What rules apply to arbitration proceedings and how can the choice of rules affect the proceeding?

The arbitration agreement usually specifies the sponsoring organization for any arbitration, and it may specify the procedural rules that apply to the proceeding. The sponsoring organization’s rules will affect such matters as the required experience and/or training for arbitrator candidates and the time frame in which the arbitrator(s) must decide a case. Procedural rules will specify, among other things, the type of evidence that may be presented (e.g., whether hearsay evidence is permitted).
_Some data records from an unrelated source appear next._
Predictions of a model fitted to DFT for real and hypothetical materials (not calculations)

amorphous 83SnO$_{2}$-17SiO$_{2}$ (mol%) / ML-r2SCAN+rVV10 (remark: a learned potential made the glass) / formation energy E$_{f}$: -1.90 eV atom⁻¹
ZnCoSn$_{2}$O$_{6}$ [R3] / ML-r2SCAN+U and HSE06 / total (electronic + ionic) dielectric constant: 12.3
CaLaGa$_{3}$S$_{7}$ [P2$_{1}$] / ML-DFT-HSE06 / optical dielectric constant: 5.27
a-Si$_{0.83}$Mg$_{0.17}$O$_{1.377}$N$_{0.302}$ / ML-DFT-HSE06 (remark: a learned potential made the glass) / predicted bandgap energy with band tails included: 4.78 eV
SrCaGaF$_{7}$ [P2/c], (111) facet, from the bulk band edges / ML-DFT-HSE06 / ionization energy: 10.11 eV
Mg5As4 [Cmce], (001) surface, from the bulk band edges / ML-DFT-HSE06 / ionization energy: 4.19 eV
Mg$_{3}$MnFe$_{8}$O$_{16}$ [I$\bar{4}$2d] / ML-r2SCAN+U / B$_{0}$: 177 GPa
amorphous 26.6La$_{2}$O$_{3}$-43TiO$_{2}$-30.4ZrO$_{2}$ (mol%) / ML-r2SCAN+rVV10 (remark: a learned potential made the glass) / formation energy E$_{f}$: -3.64 eV atom⁻¹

An anesthesiologist likely wants an arbitrator with knowledge of the health care industry and common issues in the industry. Note that arbitrator candidates with relevant experience may represent health systems and may not be familiar with a physician’s perspective.

Is arbitration a faster process than litigation?

Generally, arbitration may be faster than litigation, but it depends on the court dockets as well as the complexity of the dispute, applicable rules, and whether the parties push the arbitrator to resolve the dispute.

Can arbitration work in a physician’s interest?

In some circumstances, yes. For example, the physician may prefer the nonpublic nature of an arbitration proceeding if the physician is defending against a claim that the physician does not want to be a matter of public record. The potential for faster resolution of a dispute may also be in a physician’s interest.

May a physician appeal an arbitration decision?

If arbitration is binding, the decision of the arbitrator(s) is final and may not be appealed. Arbitration agreements often require binding arbitration with no appeal rights.

How does mediation differ from arbitration?

Mediation is a dispute resolution process in which a selected third party (mediator) assists the parties to resolve their dispute. Unlike arbitration, the mediator does not decide the dispute. Mediation can be a useful tool to try to resolve a dispute prior to arbitration. Mediation is the preferred route in the context of a continuing relationship (e.g., employment), as arbitration (like litigation) can irreparably harm a relationship.

As with many provisions in a contract, a mandatory arbitration clause merits close attention to understand the risks and costs that the provision entails. Mediation is often a better starting point to resolve a dispute.